Text segment
****

I had a generally positive experience with the Boling P1 light Andycine sent me previously, so when they contacted me about trying their completely in-house R1 light, I was on-board.
The Andycine Boling P1 light. |
The lights are similar in build and interface, but the R1 is lower cost with fewer features. Sometimes simplicity is the way to go.
Check out the light through my links:
Amazon: https://amzn.to/3h1WpNW
B&H: https://bhpho.to/38XGI7u
Or consider the Andycine Boling P1 (My Video):
Amazon: https://amzn.to/2BSQp7G
B&H: https://bhpho.to/32V6cP9
As an affiliate of these shops, I earn from qualifying purchases!
Official Specifications:
- Color Temperature: 2500k-7000k
- Color Accuracy: 97 CRI, 95 TLCI
- Numbers of LEDs: 120
- Integrated battery: 3600 mAh
- Battery Chemistry: Lithium-ion polymer (LiPo)
- Operating Voltage: 3.7 vdc
- Maximum Power Consumption: 10w
- Power Input Connector: Type-C USB 5 volt 2 amps
- Battery Working Time: 2 hours (maximum brightness)
- Battery Recharge Time: 3 hours (5v 2a)
- Mount Type: 1/4″-20 female
- Operating Temperature: 32 to 113°f / 0 to 45°c
- Dimensions: 126x70x14.5mm
- Weight: 200g
What’s the purpose of a light such as the R1?
It’s a multi-purpose light with bi-color, RGB, and effects in a compact size. The internal 3600 mAh battery makes it portable and long lasting. That combination of features means it can be used in a ton of situations.
What are a few R1 use cases?
- As an accent or background light. RGB is popular to use when adding a unique look or adding a hair light.
- For fill light when vlogging. The few tests I did in shaded paths of a park worked well. The only drawback was that mosquitoes seemed drawn to the light… and me, lol.
- Lighting smaller objects for product or macro photography. Given it’s a small light source by nature, you can directly light smaller objects without needing anything else. You could probably use diffusion with this light, but it’s going to cut into total output.
- Any situation where you need portable lighting. According to the official specification it should get 2 hours at 100% power. I haven’t had a situation where I’d need to verify this for myself, so keep that in mind.
- There are 7 effects modes. I haven’t yet had a need for these in my video work, but think along the lines of: lightning, incrementing through the RGB spectrum, and emergency vehicle effects.
Daytime in a shaded area. You can see 30% power was enough to light the face. |
The R1 or Boling P1?
- The P1 has more features such as the special bracket arm, saturation in RGB mode rather that just hue, and a dedicated power dial.
- The R1 has more battery capacity at 3600 mAh compared to 2930 mAh for the P1. That’s a good amount of extra power.

****

Work instruction
Answer these questions from the review of the Andycine R1 light.
(a) What color temperature range do the official specifications give?
(b) What was the only drawback in the tests done in shaded paths of a park?
(c) What is the battery capacity of the P1, in mAh?

Raw data

****

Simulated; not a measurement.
{"formula": "C13H14N2O6", "space_group": "P1", "property": "band gap", "method": {"name": "HSE06, without phonons or spin–orbit coupling, but for the values that name the coupling", "program": "dft", "known_error": ""}, "notes": ["Coordinates of k are in the reciprocal axes of the conventional cell."], "values": {"band_gap_eV": 2.4, "gap_type": "direct", "valence_top_at": "zone-boundary point k = (0, 0.5, 0)", "conduction_bottom_at": "zone-boundary point k = (0, 0.5, 0)", "least_direct_gap_eV": 2.4, "band_gap_with_spin_orbit_eV": 2.4}, "structure": {"cell": {"a": 5.457, "b": 8.091, "c": 8.032, "alpha": 96.52, "beta": 107.73, "gamma": 103.75}, "sites": [["C", "1a", 0, 0, 0], ["C", "1a", 0.0169, 0.8429, 0.0499], ["C", "1a", 0.1158, 0.0606, 0.8749], ["C", "1a", 0.1549, 0.7474, 0.9797], ["C", "1a", 0.1723, 0.269, 0.6944], ["C", "1a", 0.2543, 0.9636, 0.8052], ["C", "1a", 0.274, 0.8085, 0.8595], ["C", "1a", 0.4839, 0.4227, 0.2786], ["C", "1a", 0.5248, 0.1671, 0.372], ["C", "1a", 0.5558, 0.6742, 0.5219], ["C", "1a", 0.6236, 0.3386, 0.1722], ["C", "1a", 0.6499, 0.1834, 0.2369], ["C", "1a", 0.6784, 0.5922, 0.4001], ["H", "1a", 0.0638, 0.6221, 0.4767], ["H", "1a", 0.0844, 0.167, 0.5743], ["H", "1a", 0.1016, 0.3815, 0.6687], ["H", "1a", 0.1649, 0.6241, 0.0167], ["H", "1a", 0.3448, 1.0081, 0.7096], ["H", "1a", 0.2977, 0.4425, 0.1953], ["H", "1a", 0.3831, 0.7338, 0.8062], ["H", "1a", 0.3911, 0.303, 0.7374], ["H", "1a", 0.3742, 0.837, 0.415], ["H", "1a", 0.5012, 0.5827, 0.604], ["H", "1a", 0.7062, 0.7911, 0.6102], ["H", "1a", 0.7228, 0.681, 0.3124], ["H", "1a", 0.8477, 0.2125, 0.0127], ["H", "1a", 0.9213, 0.7972, 0.1425], ["O", "1a", 0.0812, 0.2121, 0.8338], ["O", "1a", 0.3215, 0.7138, 0.4202], ["O", "1a", 0.417, 0.3004, 0.3875], ["O", "1a", 0.5034, 0.0578, 0.4632], ["O", "1a", 0.7098, 0.3997, 0.0605], ["O", "1a", 0.91, 0.5559, 0.5048], ["N", "1a", 0.7732, 0.0722, 0.1915], ["N", "1a", 0.8701, 0.1051, 0.0666]], "relaxed_in": "r²SCAN+rVV10", "starting_structure": "a measured one from the Crystallography Open Database"}, "ground_state": {"method": "r²SCAN+rVV10", "program": "dft", "energy_above_hull_meV_per_atom": 278, "band_gap_eV": 1.74, "magnetic_order": "none"}, "notes_on_the_results": {"notes": ["Spin–orbit coupling doesn't change the gap in r²SCAN on this structure, and so is taken not to change HSE06's.", "The remaining notes are on the crystal's structure and ground state.", "Its volume ends 7% smaller than in the measured structure from which it began. The calculation leaves out thermal and zero-point expansion."]}, "run_times": {"this_property": ["HSE06 single point with band energies (35 atoms, 40 k-points, bands at 4 k-points): 29 s on 16 vCPUs (AMD EPYC).", "r²SCAN single point, 2 runs (35 atoms): 9 s (40 k-points) and 14 s (140 k-points) on 16 vCPUs (AMD EPYC).", "r²SCAN single point with band energies, 2 runs (35 atoms, 40 k-points): 14 s (bands at 128 k-points) and 15 s (bands at 38 k-points) on 16 vCPUs (AMD EPYC).", "r²SCAN+SOC single point with band energies (35 atoms, 40 k-points, with a search for the band edges over many further k-points): 56 s on 16 vCPUs (AMD EPYC).", "Together these used 37 vCPU-minutes.", "Of these, the runs added for a study of the band edges with spin–orbit coupling (methods run: r²SCAN, r²SCAN+SOC) used 29 vCPU-minutes.", "A calculation may also rest on runs that weren't added for it."]}}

****

Answer section
(a) 2500k-7000k
(b) Mosquitoes seemed drawn to the light and to the reviewer.
(c) 2930 mAh